A January New York Times report detailing conditions at an Apple manufacturing plant in Shenzhen, China, offered a damning assessment of alleged labor violations committed by companies the Cupertino, CA computer giant hires to manufacture its line of products.
The Times report interviewed several former employees at the Shenzhen plant who said workers are often forced to work sixteen hours a day, seven days a week, sometimes standing until their legs swell. To cut costs, managers have forced employees to use hazardous chemicals — including a cleaner used to polish iPad cases — that can cause neurological damage. Conditions have allegedly gotten so bad a rash of suicides has broken out at the plant. The report also described a fire at an Apple factory that killed several workers.
The Shenzhen factory is run by Foxconn Technology, which manufactures popular devices for the tech giant like iPads and iPods. Foxconn also builds devices for Dell, Hewlett-Packard, Nokia and Samsung, among others. It is currently China’s largest exporter, and is responsible for an estimated 40% of the world’s consumer electronics, according to the New York Times report.
“Most people would still be really disturbed if they saw where their iPhone comes from,”?a former Apple employee was quoted in the article.
Humanitarian campaign site Change.org is now circulating an online petition asking Apple to use its influence to implement better working conditions in China. The petition was started by Mark Shields, a Mac enthusiast and member of the “cult of Mac,” a daily site that follows Apple news.
Though Apple was supplied with a summary of the Times report, the company chose not to participate in the story. To quell dissent in wake of the controversy however, it created a “Supplier Responsibility” page on its website along with a statement in which the company insists “that all of our suppliers provide safe working conditions, treat workers with dignity and respect, and use environmentally responsible manufacturing processes.”
Apple also released a complete list of its suppliers, along with the company’s annual report on labor conditions at manufacturing plants it had audited. A January Mashable article analyzing the report noted humanitarian progress at the Apple plants, but concluded that more work needs to be done. The 2012 Apple audit report found 67 facilities used pay deductions as a disciplinary measure, and 108 facilities neglected laws regulating overtime pay.
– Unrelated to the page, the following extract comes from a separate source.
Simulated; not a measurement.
{"formula": "WSCl4", "space_group": "P-1", "property": "band gap", "method": {"name": "HSE06, without phonons or spin–orbit coupling, but for the values that name the coupling", "program": "dft", "known_error": ""}, "notes": ["Coordinates of k are in the reciprocal axes of the conventional cell."], "values": {"band_gap_eV": 2.76, "gap_type": "direct", "valence_top_at": "zone-boundary point k = (0.5, 0, 0)", "conduction_bottom_at": "zone-boundary point k = (0.5, 0, 0)", "least_direct_gap_eV": 2.76, "band_gap_with_spin_orbit_eV": 2.73}, "structure": {"cell": {"a": 6.046, "b": 6.883, "c": 8.181, "alpha": 75.89, "beta": 68.71, "gamma": 86.11}, "sites": [["W", "2i", 0.1393, 0.2599, 0.2819], ["S", "2i", 0.3118, 0.5376, 0.203], ["Cl", "2i", 0.0792, 0.2338, 0.0277], ["Cl", "2i", 0.1208, 0.1565, 0.5819], ["Cl", "2i", 0.2511, 0.655, 0.6042], ["Cl", "2i", 0.4514, 0.0488, 0.2136]], "relaxed_in": "r²SCAN+U+rVV10 (U = 3 eV on W)", "starting_structure": "a calculated one from the Materials Project"}, "ground_state": {"method": "r²SCAN+U+rVV10", "program": "dft", "energy_above_hull_meV_per_atom": 42, "band_gap_eV": 2.3, "band_gap_with_spin_orbit_eV": 2.24, "magnetic_order": "none"}, "notes_on_the_results": {"notes": ["The gap with spin–orbit coupling is HSE06's, less the 0.03 eV that the coupling takes from the gap in r²SCAN on this structure."]}, "run_times": {"this_property": ["HSE06 single point with band energies (12 atoms, 36 k-points, bands at 8 k-points): 13 s on 16 vCPUs (AMD EPYC).", "r²SCAN single point (12 atoms, 36 k-points): 11 s on 4 vCPUs (Intel Xeon).", "r²SCAN single point (12 atoms, 144 k-points): 11 s on 16 vCPUs (Intel Xeon).", "r²SCAN single point with band energies (12 atoms, 36 k-points, bands at 141 k-points): 16 s on 16 vCPUs (Intel Xeon).", "r²SCAN single point with band energies (12 atoms, 36 k-points, bands at 23 k-points): 22 s on 4 vCPUs (Intel Xeon).", "r²SCAN+SOC single point with band energies (12 atoms, 36 k-points, with a search for the band edges over many further k-points): 16 s on 16 vCPUs (Intel Xeon).", "Together these used 17 vCPU-minutes.", "Of these, the runs added for a hybrid functional (methods run: HSE06) used 3.5 vCPU-minutes.", "Of these, the runs added for a study of the band edges with spin–orbit coupling (methods run: r²SCAN, r²SCAN+SOC) used 14 vCPU-minutes.", "A calculation may also rest on runs that weren't added for it."]}}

“The portion of suppliers in compliance with Apple’s regulations on working hours climbed to 38% in 2011 from 32% the year before,” concluded Mashable’s January 13 article. “But a success rate of less than 40% would be considered a failure in, say, Cupertino — especially with the maximum manufacturing work week set by Apple at 60 hours.”
Internally, the response was a different matter. According to a January 30 Cult of Mac article, Apple CEO Tim Cook was “outraged” by the Times report. Cook sent a lengthy email to company employees regarding the matter, where he referred to the Times article as “patently false and offensive,” while promising the company would do everything in its power to ensure working conditions at its plants are safe.
Corporate responsibility consultancy BSR, which works with Apple to develop sustainable business strategies, has labeled the Times report as “inaccurate” and “misleading.” The company has requested “several important inaccuracies” to be corrected in the paper.
Apple isn’t the only company facing a Chinese labor backlash. Media outlets in January reported that 3,000 workers in Shenzhen staged protests amid concerns of compensation at a Sanyo plant.
Apple performs hundreds of audits on its contracted suppliers each year, and gives 90-day warnings to companies that violate its safety or regulatory provisions, according to the New York Times article. Companies that do not fix regulatory flubs can have their contracts terminated.
Apple’s PR had been riding high in the weeks leading up to the New York Times report, due to their recent record-breaking profits. During 2011’s holiday season, Apple earned $1 billion each week. The company announced in January its fourth quarter net income rose 118% to $13 billion. Revenue rose 73% to $46 billion. Compare this with 2010’s net income of $6 billion and $26 billion revenues and it’s clear that the company has not only grown by leaps and bounds: it’s set a new bar for corporate growth. The company now earns more in one quarter than it was worth less than a decade ago.
Regardless of the alleged conditions violations, one former Apple employee posited in the Times report that given Apple’s popularity, some U.S. consumers may turn a blind eye to the report. Apple is simultaneously being criticized for using minerals mined from the war-torn Democratic Republic of the Congo.
“You can either manufacture in comfortable, worker-friendly factories,” he said, or you can “make it better and faster and cheaper ... And right now, customers care more about a new iPhone than working conditions in China.”